**Task to complete**
Output all the entries below. Each must match exactly.

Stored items
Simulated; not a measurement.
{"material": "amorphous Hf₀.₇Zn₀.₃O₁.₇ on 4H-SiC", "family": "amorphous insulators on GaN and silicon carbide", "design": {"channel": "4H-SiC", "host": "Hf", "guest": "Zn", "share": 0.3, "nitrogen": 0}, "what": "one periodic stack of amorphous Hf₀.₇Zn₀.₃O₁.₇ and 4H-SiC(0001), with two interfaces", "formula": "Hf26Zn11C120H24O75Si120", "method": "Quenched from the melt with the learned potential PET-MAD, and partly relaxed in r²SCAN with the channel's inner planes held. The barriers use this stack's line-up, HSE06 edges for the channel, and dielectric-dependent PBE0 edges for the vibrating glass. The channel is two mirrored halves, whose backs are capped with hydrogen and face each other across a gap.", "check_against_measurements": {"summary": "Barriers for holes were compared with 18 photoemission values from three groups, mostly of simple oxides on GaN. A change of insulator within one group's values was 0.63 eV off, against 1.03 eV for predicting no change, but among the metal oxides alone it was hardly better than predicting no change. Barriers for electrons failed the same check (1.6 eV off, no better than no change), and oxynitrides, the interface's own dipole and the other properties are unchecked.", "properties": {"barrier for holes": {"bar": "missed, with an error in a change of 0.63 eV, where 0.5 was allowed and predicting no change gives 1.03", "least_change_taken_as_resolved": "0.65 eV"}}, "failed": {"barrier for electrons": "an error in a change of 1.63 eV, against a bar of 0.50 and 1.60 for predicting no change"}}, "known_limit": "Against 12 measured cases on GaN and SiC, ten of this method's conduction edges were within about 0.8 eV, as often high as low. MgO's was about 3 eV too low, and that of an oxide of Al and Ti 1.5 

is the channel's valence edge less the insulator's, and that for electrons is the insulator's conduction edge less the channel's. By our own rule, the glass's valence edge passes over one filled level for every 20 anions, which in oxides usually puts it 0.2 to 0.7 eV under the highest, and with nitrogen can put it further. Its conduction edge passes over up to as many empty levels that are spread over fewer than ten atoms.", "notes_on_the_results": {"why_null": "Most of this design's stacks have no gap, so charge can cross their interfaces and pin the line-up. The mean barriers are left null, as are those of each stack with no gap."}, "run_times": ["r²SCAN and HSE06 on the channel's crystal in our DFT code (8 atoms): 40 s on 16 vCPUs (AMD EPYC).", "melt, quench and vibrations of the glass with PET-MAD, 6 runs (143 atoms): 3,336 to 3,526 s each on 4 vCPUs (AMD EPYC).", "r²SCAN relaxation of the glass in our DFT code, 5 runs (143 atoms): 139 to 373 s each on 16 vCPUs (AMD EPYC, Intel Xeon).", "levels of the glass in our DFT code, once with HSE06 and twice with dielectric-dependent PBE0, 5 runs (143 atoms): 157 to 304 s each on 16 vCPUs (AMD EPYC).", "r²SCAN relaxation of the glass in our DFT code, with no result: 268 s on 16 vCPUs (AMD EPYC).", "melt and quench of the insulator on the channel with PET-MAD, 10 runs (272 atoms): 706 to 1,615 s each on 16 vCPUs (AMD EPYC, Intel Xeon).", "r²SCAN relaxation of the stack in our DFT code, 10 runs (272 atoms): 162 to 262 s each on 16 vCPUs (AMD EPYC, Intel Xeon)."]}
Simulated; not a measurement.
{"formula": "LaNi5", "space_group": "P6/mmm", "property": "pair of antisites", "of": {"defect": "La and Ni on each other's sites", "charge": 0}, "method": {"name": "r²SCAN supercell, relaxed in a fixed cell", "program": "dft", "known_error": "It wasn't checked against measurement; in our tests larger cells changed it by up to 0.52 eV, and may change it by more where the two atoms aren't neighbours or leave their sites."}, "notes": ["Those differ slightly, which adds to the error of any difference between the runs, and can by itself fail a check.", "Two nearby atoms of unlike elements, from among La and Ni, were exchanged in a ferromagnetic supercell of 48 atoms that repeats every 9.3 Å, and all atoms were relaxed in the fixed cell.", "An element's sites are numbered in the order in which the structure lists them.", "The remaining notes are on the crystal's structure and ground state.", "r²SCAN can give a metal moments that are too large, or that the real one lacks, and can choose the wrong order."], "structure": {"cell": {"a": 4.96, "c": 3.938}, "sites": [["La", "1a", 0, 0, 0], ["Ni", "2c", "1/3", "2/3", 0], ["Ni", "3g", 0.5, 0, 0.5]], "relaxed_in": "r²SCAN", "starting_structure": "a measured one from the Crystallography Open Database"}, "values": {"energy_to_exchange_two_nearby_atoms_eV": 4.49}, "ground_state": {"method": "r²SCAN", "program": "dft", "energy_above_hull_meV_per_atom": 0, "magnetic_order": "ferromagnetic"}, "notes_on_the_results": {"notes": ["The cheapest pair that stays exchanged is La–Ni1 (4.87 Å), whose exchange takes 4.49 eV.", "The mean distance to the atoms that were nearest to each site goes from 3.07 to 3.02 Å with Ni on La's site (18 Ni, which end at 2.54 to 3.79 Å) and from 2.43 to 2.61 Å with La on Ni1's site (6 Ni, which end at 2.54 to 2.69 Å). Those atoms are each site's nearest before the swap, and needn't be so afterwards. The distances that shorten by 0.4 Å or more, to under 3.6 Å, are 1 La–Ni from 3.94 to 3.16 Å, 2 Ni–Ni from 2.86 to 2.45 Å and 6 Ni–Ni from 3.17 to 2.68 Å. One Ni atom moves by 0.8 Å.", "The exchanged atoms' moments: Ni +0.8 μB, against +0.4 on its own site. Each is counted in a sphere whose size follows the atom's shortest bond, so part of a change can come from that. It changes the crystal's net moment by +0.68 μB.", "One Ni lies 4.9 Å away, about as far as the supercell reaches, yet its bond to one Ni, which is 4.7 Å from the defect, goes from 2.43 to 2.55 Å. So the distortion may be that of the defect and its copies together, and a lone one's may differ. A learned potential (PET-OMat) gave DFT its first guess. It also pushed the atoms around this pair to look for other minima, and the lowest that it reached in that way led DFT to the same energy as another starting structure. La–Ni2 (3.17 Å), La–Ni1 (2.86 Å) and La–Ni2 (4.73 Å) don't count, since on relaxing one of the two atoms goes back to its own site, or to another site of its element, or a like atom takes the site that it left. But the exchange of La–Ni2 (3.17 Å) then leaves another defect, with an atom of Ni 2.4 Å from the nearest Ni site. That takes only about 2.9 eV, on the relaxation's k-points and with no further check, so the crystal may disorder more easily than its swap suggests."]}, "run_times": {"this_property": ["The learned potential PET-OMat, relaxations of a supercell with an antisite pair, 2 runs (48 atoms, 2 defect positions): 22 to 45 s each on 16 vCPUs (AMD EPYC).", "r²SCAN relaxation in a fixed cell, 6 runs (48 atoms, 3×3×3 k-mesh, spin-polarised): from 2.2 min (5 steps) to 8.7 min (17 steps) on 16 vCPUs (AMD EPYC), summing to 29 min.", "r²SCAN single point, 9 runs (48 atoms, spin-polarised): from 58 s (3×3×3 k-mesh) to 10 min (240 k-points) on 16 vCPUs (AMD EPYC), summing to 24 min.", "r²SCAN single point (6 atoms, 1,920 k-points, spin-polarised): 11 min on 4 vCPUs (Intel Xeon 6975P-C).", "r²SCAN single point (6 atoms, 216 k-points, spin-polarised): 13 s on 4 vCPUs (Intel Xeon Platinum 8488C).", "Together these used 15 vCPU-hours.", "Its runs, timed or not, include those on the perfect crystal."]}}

**Output below**
Simulated; not a measurement.
{"material": "amorphous Hf₀.₇Zn₀.₃O₁.₇ on 4H-SiC", "family": "amorphous insulators on GaN and silicon carbide", "design": {"channel": "4H-SiC", "host": "Hf", "guest": "Zn", "share": 0.3, "nitrogen": 0}, "what": "one periodic stack of amorphous Hf₀.₇Zn₀.₃O₁.₇ and 4H-SiC(0001), with two interfaces", "formula": "Hf26Zn11C120H24O75Si120", "method": "Quenched from the melt with the learned potential PET-MAD, and partly relaxed in r²SCAN with the channel's inner planes held. The barriers use this stack's line-up, HSE06 edges for the channel, and dielectric-dependent PBE0 edges for the vibrating glass. The channel is two mirrored halves, whose backs are capped with hydrogen and face each other across a gap.", "check_against_measurements": {"summary": "Barriers for holes were compared with 18 photoemission values from three groups, mostly of simple oxides on GaN. A change of insulator within one group's values was 0.63 eV off, against 1.03 eV for predicting no change, but among the metal oxides alone it was hardly better than predicting no change. Barriers for electrons failed the same check (1.6 eV off, no better than no change), and oxynitrides, the interface's own dipole and the other properties are unchecked.", "properties": {"barrier for holes": {"bar": "missed, with an error in a change of 0.63 eV, where 0.5 was allowed and predicting no change gives 1.03", "least_change_taken_as_resolved": "0.65 eV"}}, "failed": {"barrier for electrons": "an error in a change of 1.63 eV, against a bar of 0.50 and 1.60 for predicting no change"}}, "known_limit": "Against 12 measured cases on GaN and SiC, ten of this method's conduction edges were within about 0.8 eV, as often high as low. MgO's was about 3 eV too low, and that of an oxide of Al and Ti 1.5 

is the channel's valence edge less the insulator's, and that for electrons is the insulator's conduction edge less the channel's. By our own rule, the glass's valence edge passes over one filled level for every 20 anions, which in oxides usually puts it 0.2 to 0.7 eV under the highest, and with nitrogen can put it further. Its conduction edge passes over up to as many empty levels that are spread over fewer than ten atoms.", "notes_on_the_results": {"why_null": "Most of this design's stacks have no gap, so charge can cross their interfaces and pin the line-up. The mean barriers are left null, as are those of each stack with no gap."}, "run_times": ["r²SCAN and HSE06 on the channel's crystal in our DFT code (8 atoms): 40 s on 16 vCPUs (AMD EPYC).", "melt, quench and vibrations of the glass with PET-MAD, 6 runs (143 atoms): 3,336 to 3,526 s each on 4 vCPUs (AMD EPYC).", "r²SCAN relaxation of the glass in our DFT code, 5 runs (143 atoms): 139 to 373 s each on 16 vCPUs (AMD EPYC, Intel Xeon).", "levels of the glass in our DFT code, once with HSE06 and twice with dielectric-dependent PBE0, 5 runs (143 atoms): 157 to 304 s each on 16 vCPUs (AMD EPYC).", "r²SCAN relaxation of the glass in our DFT code, with no result: 268 s on 16 vCPUs (AMD EPYC).", "melt and quench of the insulator on the channel with PET-MAD, 10 runs (272 atoms): 706 to 1,615 s each on 16 vCPUs (AMD EPYC, Intel Xeon).", "r²SCAN relaxation of the stack in our DFT code, 10 runs (272 atoms): 162 to 262 s each on 16 vCPUs (AMD EPYC, Intel Xeon)."]}
Simulated; not a measurement.
{"formula": "LaNi5", "space_group": "P6/mmm", "property": "pair of antisites", "of": {"defect": "La and Ni on each other's sites", "charge": 0}, "method": {"name": "r²SCAN supercell, relaxed in a fixed cell", "program": "dft", "known_error": "It wasn't checked against measurement; in our tests larger cells changed it by up to 0.52 eV, and may change it by more where the two atoms aren't neighbours or leave their sites."}, "notes": ["Those differ slightly, which adds to the error of any difference between the runs, and can by itself fail a check.", "Two nearby atoms of unlike elements, from among La and Ni, were exchanged in a ferromagnetic supercell of 48 atoms that repeats every 9.3 Å, and all atoms were relaxed in the fixed cell.", "An element's sites are numbered in the order in which the structure lists them.", "The remaining notes are on the crystal's structure and ground state.", "r²SCAN can give a metal moments that are too large, or that the real one lacks, and can choose the wrong order."], "structure": {"cell": {"a": 4.96, "c": 3.938}, "sites": [["La", "1a", 0, 0, 0], ["Ni", "2c", "1/3", "2/3", 0], ["Ni", "3g", 0.5, 0, 0.5]], "relaxed_in": "r²SCAN", "starting_structure": "a measured one from the Crystallography Open Database"}, "values": {"energy_to_exchange_two_nearby_atoms_eV": 4.49}, "ground_state": {"method": "r²SCAN", "program": "dft", "energy_above_hull_meV_per_atom": 0, "magnetic_order": "ferromagnetic"}, "notes_on_the_results": {"notes": ["The cheapest pair that stays exchanged is La–Ni1 (4.87 Å), whose exchange takes 4.49 eV.", "The mean distance to the atoms that were nearest to each site goes from 3.07 to 3.02 Å with Ni on La's site (18 Ni, which end at 2.54 to 3.79 Å) and from 2.43 to 2.61 Å with La on Ni1's site (6 Ni, which end at 2.54 to 2.69 Å). Those atoms are each site's nearest before the swap, and needn't be so afterwards. The distances that shorten by 0.4 Å or more, to under 3.6 Å, are 1 La–Ni from 3.94 to 3.16 Å, 2 Ni–Ni from 2.86 to 2.45 Å and 6 Ni–Ni from 3.17 to 2.68 Å. One Ni atom moves by 0.8 Å.", "The exchanged atoms' moments: Ni +0.8 μB, against +0.4 on its own site. Each is counted in a sphere whose size follows the atom's shortest bond, so part of a change can come from that. It changes the crystal's net moment by +0.68 μB.", "One Ni lies 4.9 Å away, about as far as the supercell reaches, yet its bond to one Ni, which is 4.7 Å from the defect, goes from 2.43 to 2.55 Å. So the distortion may be that of the defect and its copies together, and a lone one's may differ. A learned potential (PET-OMat) gave DFT its first guess. It also pushed the atoms around this pair to look for other minima, and the lowest that it reached in that way led DFT to the same energy as another starting structure. La–Ni2 (3.17 Å), La–Ni1 (2.86 Å) and La–Ni2 (4.73 Å) don't count, since on relaxing one of the two atoms goes back to its own site, or to another site of its element, or a like atom takes the site that it left. But the exchange of La–Ni2 (3.17 Å) then leaves another defect, with an atom of Ni 2.4 Å from the nearest Ni site. That takes only about 2.9 eV, on the relaxation's k-points and with no further check, so the crystal may disorder more easily than its swap suggests."]}, "run_times": {"this_property": ["The learned potential PET-OMat, relaxations of a supercell with an antisite pair, 2 runs (48 atoms, 2 defect positions): 22 to 45 s each on 16 vCPUs (AMD EPYC).", "r²SCAN relaxation in a fixed cell, 6 runs (48 atoms, 3×3×3 k-mesh, spin-polarised): from 2.2 min (5 steps) to 8.7 min (17 steps) on 16 vCPUs (AMD EPYC), summing to 29 min.", "r²SCAN single point, 9 runs (48 atoms, spin-polarised): from 58 s (3×3×3 k-mesh) to 10 min (240 k-points) on 16 vCPUs (AMD EPYC), summing to 24 min.", "r²SCAN single point (6 atoms, 1,920 k-points, spin-polarised): 11 min on 4 vCPUs (Intel Xeon 6975P-C).", "r²SCAN single point (6 atoms, 216 k-points, spin-polarised): 13 s on 4 vCPUs (Intel Xeon Platinum 8488C).", "Together these used 15 vCPU-hours.", "Its runs, timed or not, include those on the perfect crystal."]}}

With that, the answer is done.